A minute (or longer) about the analog VFO in the Duo-Bander and in other WRL rigs such as the Galaxy III and the V series. It had linear dial markings across the band and used a variable capacitor not a PTO. Other manufacturers at that time such as National and Hallicrafters who also used variable capacitors had non-linear markings. For these rigs the bandspread was huge in the CW portions of the band; but you had to squint to see the 5 kHz tick marks in the phone band. The WRL radios had two speed vernier drives with additional 1 kHz tick marks on the outer drive hub. The mecahnical drive on the Duo-Bander variable capacitor used some stout gears including a spring load split gear so there was no backlash in the tuning. Some really smart designers in Council Bluffs!

The one that I bought off of eBay was a basket case and that is being kind. It had low receive but I did get it at a discount. The eBay ad mention you might have to get a better 12BY7. Well that was not the problem. There is an issue with the AVC which completely shut down the radio. I temporarily removed the AVC transistor which now lets it receive with lots of volume --but I still do not know why. Oh in case you are thinking bad transistor --well no. The transistor is good as I tetsed it in the VFO --works just FB. It is Q5 in the schematic below. I also pulled D2 --it too is OK.

Scratching my head on this one and in case of further wonderment --all those resistors and capacitors were replaced with NIB parts. I have literally replaced all of the resistors and caps in the radio. The only ones not fully replaced are in the VFO and Microphone Amp. I have a lot of parts in stock used in prior boat anchor restorations so any new hardware buying was very minimal. Finally I got to use that bag of .01 ufd 500 VDC ceramic caps. Luckily I also had a stock of 2 and 3 watt carbon resistor -- they are a tad big for a compact shirt pocket SSB transceiver.

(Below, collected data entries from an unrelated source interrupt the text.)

Simulation summary

At the r2SCAN+rVV10 level, Sr14Sn3P12 in R3 shows an E(VB) − E(VB−1) of 0.08 eV.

We ran DFT-r2SCAN on an extra Zn atom in borosilicate glass with four B to 15 Si (charge 0, mean over cells) (remark: not checked against measurements; the glass is a bond-switching model) and found that its diffusion barrier for 10 Å of travel starting at the global-minimum site is 1.00 eV.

Simulation summary

compound	space group	measured	functional	remark	result
ZrBe3	Pmmn	-	the RPA on formation and cohesion (on r2SCAN's orbitals)	from hcp Zr	formation energy by the RPA -0.19 eV per atom
KPN2	I-42d	-	the RPA on formation and cohesion (on r2SCAN's orbitals)	-	formation energy by the RPA -0.57 eV per atom
LaZnTl	P63/mmc	-	the RPA on formation and cohesion (on r2SCAN's orbitals)	-	formation energy by the RPA -0.392 eV per atom
tetragonal silver indium disulfide	-	-	the RPA on formation and cohesion (on r2SCAN's orbitals)	from fcc In	formation energy by the RPA -0.54 eV per atom
delafossite copper(I) gallium oxide	R-3m, #166	-	the RPA on formation and cohesion (on r2SCAN's orbitals)	-	formation energy by the RPA -1.57 eV per atom; cohesive energy by the RPA 4.30 eV per atom
Sr2La2O5	Cmce	-	the RPA on formation and cohesion (on r2SCAN's orbitals)	-	formation energy by the RPA -3.28 eV per atom
herzenbergite (stannous sulfide)	-	formation enthalpy -0.518 eV/atom (298 K)	the RPA on formation and cohesion (on r2SCAN's orbitals)	from white Sn	formation energy by the RPA -0.548 eV per atom
chalcopyrite AgInSe2	I-42d	formation enthalpy -241.8 kJ/mol, or -0.6265 eV/atom	the RPA on formation and cohesion (on r2SCAN's orbitals)	from fcc In	formation energy by the RPA -0.499 eV per atom
Cu3Au-type InSc3	-	-	the RPA on formation and cohesion (on r2SCAN's orbitals)	from fcc In	formation energy by the RPA -0.264 eV per atom
hexagonal potassium sodium antimonide K2NaSb	P6_3/mmc, #194	-	the RPA on formation and cohesion (on r2SCAN's orbitals)	-	formation energy by the RPA -0.56 eV per atom
orthorhombic TiFe5 intermetallic	Cmmm, #65	-	the RPA on formation and cohesion (on r2SCAN's orbitals)	from hcp Ti	formation energy by the RPA -0.077 eV per atom
half-Heusler MgLiSb	-	-	the RPA on formation and cohesion (on r2SCAN's orbitals)	-	formation energy by the RPA -0.504 eV per atom; cohesive energy by the RPA 2.35 eV per atom
orthorhombic Co2C (dicobalt carbide)	Pnnm, #58	formation enthalpy 16.72 kJ/mol (298 K)	the RPA on formation and cohesion (on r2SCAN's orbitals)	from ferromagnetic hcp Co	formation energy by the RPA 0.22 eV per atom
orthorhombic Ba2In2O5 (barium indium oxide)	Ima2, #46	-	the RPA on formation and cohesion (on r2SCAN's orbitals)	from fcc In	formation energy by the RPA -2.35 eV per atom
monoclinic La2PtZn intermetallic	P2_1/m, #11	-	the RPA on formation and cohesion (on r2SCAN's orbitals)	-	formation energy by the RPA -0.683 eV per atom
SrAl2O4	P21	formation enthalpy -2325 kJ/mol (298 K, Barin's thermochemical tables)	the RPA on formation and cohesion (on r2SCAN's orbitals)	-	formation energy by the RPA -3.39 eV per atom; cohesive energy by the RPA 5.93 eV per atom
ZrTi2H4	I41/a	-	the RPA on formation and cohesion (on r2SCAN's orbitals)	from hcp Zr and hcp Ti	formation energy by the RPA -0.42 eV per atom
monoclinic Mn2LiKSi4O12	C2/m, #12	-	the RPA on formation and cohesion (on r2SCAN's orbitals)	from α-Mn and O2 molecules	formation energy by the RPA -2.727 eV per atom
orthorhombic Rb2P2S6	Immm, #71	-	the RPA on formation and cohesion (on r2SCAN's orbitals)	-	formation energy by the RPA -0.81 eV per atom
tetragonal HgLi2GeSe4	I-42m, #121	-	the RPA on formation and cohesion (on r2SCAN's orbitals)	-	formation energy by the RPA -0.76 eV per atom; cohesive energy by the RPA 2.84 eV per atom
tetragonal strontium calcium titanium oxide SrCa2Ti2O7	I4/mmm, #139	-	the RPA on formation and cohesion (on r2SCAN's orbitals)	from hcp Ti	formation energy by the RPA -3.343 eV per atom
cubic tin germanide SnGe7	P-43m, #215	-	the RPA on formation and cohesion (on r2SCAN's orbitals)	from white Sn	formation energy by the RPA 0.03 eV per atom
Zr3TiN4	R-3m	-	the RPA on formation and cohesion (on r2SCAN's orbitals)	from hcp Zr and hcp Ti	formation energy by the RPA -1.80 eV per atom
cubic Fe5Co3 intermetallic	Im-3m, #229	-	the RPA on formation and cohesion (on r2SCAN's orbitals)	from ferromagnetic hcp Co	formation energy by the RPA -0.14 eV per atom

{"formula": "Tb6IrBr10", "sg": "P-1", "xc": "r²SCAN+rVV10", "mean Bader basin volume V_Bader of Tb [Å3]": 17.8, "mean Bader basin volume V_Bader of Ir [Å3]": 35.7, "mean Bader basin volume V_Bader of Br [Å3]": 38.0}
{"formula": "FeNi3O16P4", "sg": "No. 6", "xc": "r²SCAN+U", "mean Bader basin volume V_Bader of Ni [Å3]": 8.2, "mean Bader basin volume V_Bader of Fe [Å3]": 7.6, "mean Bader basin volume V_Bader of P [Å3]": 2.8, "mean Bader basin volume V_Bader of O [Å3]": 13.5}
{"formula": "Cu2KO4Y", "sg": "No. 123", "xc": "r²SCAN+U", "mean Bader basin volume V_Bader of K [Å3]": 18.0, "mean Bader basin volume V_Bader of Y [Å3]": 11.8, "mean Bader basin volume V_Bader of Cu [Å3]": 12.2, "mean Bader basin volume V_Bader of O [Å3]": 12.6}
{"formula": "Ir2CuSn4", "sg": "R-3m", "xc": "DFT (r2SCAN)", "mean Bader basin volume V_Bader of Ir [Å3]": 23.3, "mean Bader basin volume V_Bader of Cu [Å3]": 14.7, "mean Bader basin volume V_Bader of Sn [Å3]": 20.2}
{"formula": "MnAsO4", "sg": "P21/c", "xc": "r²SCAN+U", "mean Bader basin volume V_Bader of Mn [Å3]": 8.4, "mean Bader basin volume V_Bader of As [Å3]": 7.5, "mean Bader basin volume V_Bader of O [Å3]": 14.1}
{"formula": "Au2Ca5Rh2", "sg": "No. 64", "xc": "DFT (r2SCAN)", "mean Bader basin volume V_Bader of Ca [Å3]": 14.7, "mean Bader basin volume V_Bader of Rh [Å3]": 34.7, "mean Bader basin volume V_Bader of Au [Å3]": 39.8}
{"formula": "CNb4S5", "sg": "No. 12", "xc": "DFT (r2SCAN)", "mean Bader basin volume V_Bader of Nb [Å3]": 12.2, "mean Bader basin volume V_Bader of C [Å3]": 11.7, "mean Bader basin volume V_Bader of S [Å3]": 22.7}
{"formula": "ErIrGa", "sg": "Pnma", "xc": "DFT (r2SCAN)", "mean Bader basin volume V_Bader of Er [Å3]": 14.9, "mean Bader basin volume V_Bader of Ir [Å3]": 25.5, "mean Bader basin volume V_Bader of Ga [Å3]": 14.9}
{"formula": "Cr19S30", "sg": "P-1", "xc": "DFT (r2SCAN)", "mean Bader basin volume V_Bader of Cr [Å3]": 9.5, "mean Bader basin volume V_Bader of S [Å3]": 22.9}
{"formula": "Al2Au3Ba", "sg": "No. 63", "xc": "DFT (r2SCAN)", "mean Bader basin volume V_Bader of Ba [Å3]": 26.8, "mean Bader basin volume V_Bader of Au [Å3]": 29.4, "mean Bader basin volume V_Bader of Al [Å3]": 7.7}
{"formula": "BaGa4Sn12", "sg": "No. 204", "xc": "DFT (r2SCAN)", "mean Bader basin volume V_Bader of Ba [Å3]": 29.3, "mean Bader basin volume V_Bader of Ga [Å3]": 20.9, "mean Bader basin volume V_Bader of Sn [Å3]": 29.8}
{"formula": "CuPSr", "sg": "No. 194", "xc": "DFT (r2SCAN)", "mean Bader basin volume V_Bader of Sr [Å3]": 18.2, "mean Bader basin volume V_Bader of Cu [Å3]": 17.0, "mean Bader basin volume V_Bader of P [Å3]": 26.9}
Computed values

Within PBEsol, Cd2HfSnO6 in R3 (+1.5% biaxial strain in the (0001) plane) (remark: without LO-TO splitting) is found to have a highest zone-center phonon frequency of 709 cm⁻¹. Within r2SCAN, RbInGeBr6 in P312 is found to have a lowest optical phonon at the zone centre (negative if imaginary) of 15.98 cm⁻¹, a mean electronic relative permittivity of 3.374 and a long-wavelength refractive index (mean over directions) of 1.837. Within r2SCAN, KScPo2 in P6_3/mmc (remark: without LO-TO splitting) is found to have a highest zone-center phonon frequency of 225 cm⁻¹. Bi2Pd in Fm-3m was studied in PET-OMAD-S (machine-learned potential), where its formation energy equals -0.3 eV per atom. ordered CuAlSe1.5Te0.5 in C2 was studied in WC, where its theoretical smallest direct gap equals 0.789 eV. LiScO2 in I4_1/amd was studied in r2SCAN, where its theoretical smallest direct gap equals 4.521 eV. In the lab, BiSBr (Pnma) shows a highest zone-centre phonon of 287 cm⁻¹ (at room temperature, by Raman spectroscopy, on crystals). BiSBr in P2_1/m (-0.8% biaxial strain in the (100) plane) was studied in MACE-MPA-0+D3(BJ) (machine-learned potential) (remark: without LO-TO splitting), where its highest zone-center phonon frequency equals 270 cm⁻¹. Within DSH, Rb2Li2ThO4 in C2/m (+0.75% biaxial strain in the (010) plane) is found to have a theoretical smallest direct gap of 6.901 eV.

I actually made a contact on 75 meters with this radio on 5/29. The report was readable but the audio is a bit distorted. Man that is not good news; but very positive as when I initially got the radio --- it did not transmit nor did it receive. Some of the audio distortion was traced to the Microphone amplifier where since that contact, I have replaced an electrolytic capacitor and added a cap to improve the low frequency roll off. I got these two hints about audio distortion from a ham up in the SF Bay Area who has two of these and an extensive blog on how he restored his WRL Duo-Bander(s).

My goal here is to get the rig working really well and have some fun poking fun on the West Coast Vintage SSB Nets that operate on 75 and 40 Meters. I can't wait to say the rig on this end is a WRL Duo-Bander. I am also thinking many of those hams who are on that net if they happen to be younger than 54 years old --WERE NOT EVEN BORN when this rig hit the market. That will add to the fun.

One immediate thing should jump out at you --cost cutting by WRL and safety! There is no protective cover over the plate caps on the 6HF5's -- there is 800 Volts waiting to jump out and kill you. Not a good design practice. But Leo wanted to save $1 in hardware and $2 to install it. The original price in 1966 was about $160 without a power supply! $3 was significant!

Check out the photos below --lots of NIB parts installed. I even removed several of the IF cans just to make sure there were no smoked coils --after awhile you get pretty good at removing and replacing parts --lots of them.

Stay tuned as I will update the information on this project.

5/30 ~ 5/31/2019

I am happy to report that the AVC is working now and the audio distortion first reported on my initial contact on 5/29 has been cured with the changes to the microphone amplifier circuit. BTW was runnig 600+ watts on todays's contact -- if there was audio distortion it would be very telling.

The AVC problem was traced to the triode section of the Audio Output tube. I made a bad assumption that since there was audio output the tube must be OK. But the triode setion of the tube is not used in the audio chain. The bad triode section was cutting off the receiver. Onward and upward.